Use the isAnyZero helper? (It's recent so isn't used everywhere it could be yet).

34071

Do we need to peek through bitcasts at all?

34163

It might be better to use BaseMask directly - its already dealt with the widening so the mask matching should be easier?

llvm/test/CodeGen/X86/vector-shuffle-combining-avx512bw.ll
230

Maybe rename the test? combine_vpermi2var_32i16_as_rotate ? If you want to you could adjust the masks so this (or a new test) still combines to pshufb.

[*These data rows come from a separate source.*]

Simulation summary

Calculations on ScBN2 [C2/m] (-2% uniaxial strain along [100]) with PET-OMat-S (machine-learned potential) yield a volume of 9.3 Å³/atom.
Calculations on In3Al2N2Sb3 [R3m] with MACE-MPA-0 (machine-learned potential) yield a shear modulus (Hill average) of 15.94 GPa, a Young's modulus (Hill average) of 43.69 GPa, an elastic constant C11 of 72.57 GPa, an elastic constant C12 of 42.82 GPa, an elastic constant C13 of 45.69 GPa and an elastic constant C33 of 100.2 GPa.
Calculations on ZnHg4Se2Te3 [I-4m2] (-1% biaxial strain in the (001) plane) with Stillinger-Weber (force field) yield a volume of 30.1 Å³/atom.
Calculations on Ga2Al2SSe5 [No. 164] with rev-vdW-DF2 yield a formation energy of -0.66 eV/atom.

DFT results

MACE-MPA-0 (machine-learned potential) run on platinum palladium silicide (Pt3PdSi4) in Pm, #6, biaxial ε∥ = +1%, (010) plane finished: energy relative to the unstrained cell = 2.091 meV/atom, mean in-plane stress, positive in tension = 2.207 GPa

craig.topper marked 2 inline comments as done.Apr 11 2020, 1:32 PM
craig.topper added inline comments.
llvm/lib/Target/X86/X86ISelLowering.cpp
34071

Maybe, but then element count checks at some of the uses of IsMaskedShuffle would also need to be adjusted? Since NumRootElts wouldn't reflect the bitcast.

34163

That would simplify things if we were looking for a 256-bit wide "element". But we're only looking for repeated lane so there's no guarantee the mask can widened to 2 elements.

Address comments

Herald added a project: Restricted Project. · View Herald TranscriptApr 11 2020, 1:33 PM
RKSimon accepted this revision.Apr 11 2020, 2:34 PM

LGTM

This revision is now accepted and ready to land.Apr 11 2020, 2:34 PM
This revision was automatically updated to reflect the committed changes.